A goal of metrology has been to tie all of our units of measurement to a constant, so their basic nature stays the same across the universe. For example, the base unit of time—the second—is 9,192,631,770 periods of a kind of cesium atom, and the meter is actually the distance light travels in a specific fraction of a second. Both of these will not change, wherever or whenever you are in the universe.
But what about the kilogram?
Believe it or not, our current measure of the kilogram is… a lump of metal. In France. Specifically, the International Prototype of the Kilogram (IPK), a platinum and iridium cylinder, is the last physical standard. It has not held up well over the last two decades.
In the late 80s, during a rare calibration, the IPK (or 'le grand K') was found to be slightly lighter than the rest of the copies around the world. This was a massive problem.
"Think of the [IPK] as this seething, boiling thing," said Wood. "It's not this intrinsic thing. It's changing all the time." We need to define it in a way that will be stable forever, and that's what the watt balance will do.
Resting on a yellow pedestal that reaches all the way to the bedrock beneath the city to diminish vibrations, the watt balance looked pretty dang fancy. In the center of one side was a weight placed on a clear Pyrex lattice, which has coils of copper-coloured wire wrapped around its arms and another copper coil to create a drive motor on the other.

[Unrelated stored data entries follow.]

Relaxed structures: Al2PSb

Films of Al2PSb with (11-20) faces were cut to different thicknesses. Each has the bulk's composition, and bare surfaces. Indices refer to the conventional cell of the ordered crystal (P3m1). The in-plane lattice was held at the bulk's, and all atoms relaxed.

The (11-20) surface of Al2PSb (P3m1), 10.2 Å film, relaxed in PBEsol (VASP):
20
Lattice="6.7718 0 0 0 7.0928 0 0 0 21.1901" pbc="T T F"
Sb 4.259 3.756 5.995
P 0.852 1.19 6.642
Al 3.099 1.635 6.944
Al 6.557 3.178 7.189
Al 3.29 4.58 8.362
Sb 4.334 7.004 8.459
Al 0.252 0.014 8.594
P 0.903 4.739 8.612
Al 3.298 1.081 10.595
P 0.911 1.162 10.595
Al 0.253 3.518 10.595
Sb 4.315 3.518 10.595
Al 0.252 0.014 12.596
P 0.903 4.739 12.578
Sb 4.334 7.004 12.731
Al 3.29 4.58 12.828
Al 6.557 3.178 14.002
Al 3.099 1.635 14.246
P 0.852 1.19 14.549
Sb 4.259 3.756 15.195

The (11-20) surface of Al2PSb (P3m1), 12.3 Å film, relaxed in PBEsol (VASP):
24
Lattice="6.7718 0 0 0 7.0928 0 0 0 23.2376" pbc="T T F"
Sb 4.248 3.731 5.902
P 0.851 1.225 6.747
Al 3.107 1.665 7.002
Al 6.509 3.213 7.206
Al 3.261 4.6 8.239
Sb 4.316 7.001 8.521
P 0.892 4.751 8.618
Al 0.235 0.013 8.668
Sb 4.317 3.496 10.422
Al 0.236 3.517 10.6
Al 3.291 1.085 10.662
P 0.903 1.168 10.678
Al 3.291 4.632 12.576
P 0.903 4.714 12.56
Al 0.236 7.064 12.638
Sb 4.317 7.042 12.815
P 0.892 1.204 14.62
Al 0.235 3.559 14.57
Sb 4.316 3.455 14.716
Al 3.261 1.053 14.999
Al 6.509 6.759 16.032
Al 3.107 5.211 16.235
P 0.851 4.771 16.491
Sb 4.248 0.184 17.336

The watt balance performs measurements in a very similar way to a classical scale balance (it compares two different forces), but it replaces the pull of gravity with the force of electromagnetism. The watt balance was invented in 1975 by Bryan Kibble from the National Physical Laboratory in the UK. Kibble passed away earlier this year, coming very close to seeing the conclusion to work that's spanned four decades now.
All this effort to pin down the kilogram has had an interesting side effect, Wood explained to me: It's helped scientists redefine Planck's Constant. Physicists are working on reducing the uncertainty of the value (Canada's watt balance measured the most accurate figure in 2014). After two years of taking apart and carefully reassembling the watt balance, they've returned with an even more precise number.
"The final numbers will be settled after July the first, next year," said Wood. "And then hopefully we'll have re-definition in 2018. [After] the fixing of values of fundamental constants."
As for the kilogram, Wood tells me that if all goes well, you and I will never notice the change: 1 kg will still be 1 kg, but a global effort will guarantee that it will be that way forever.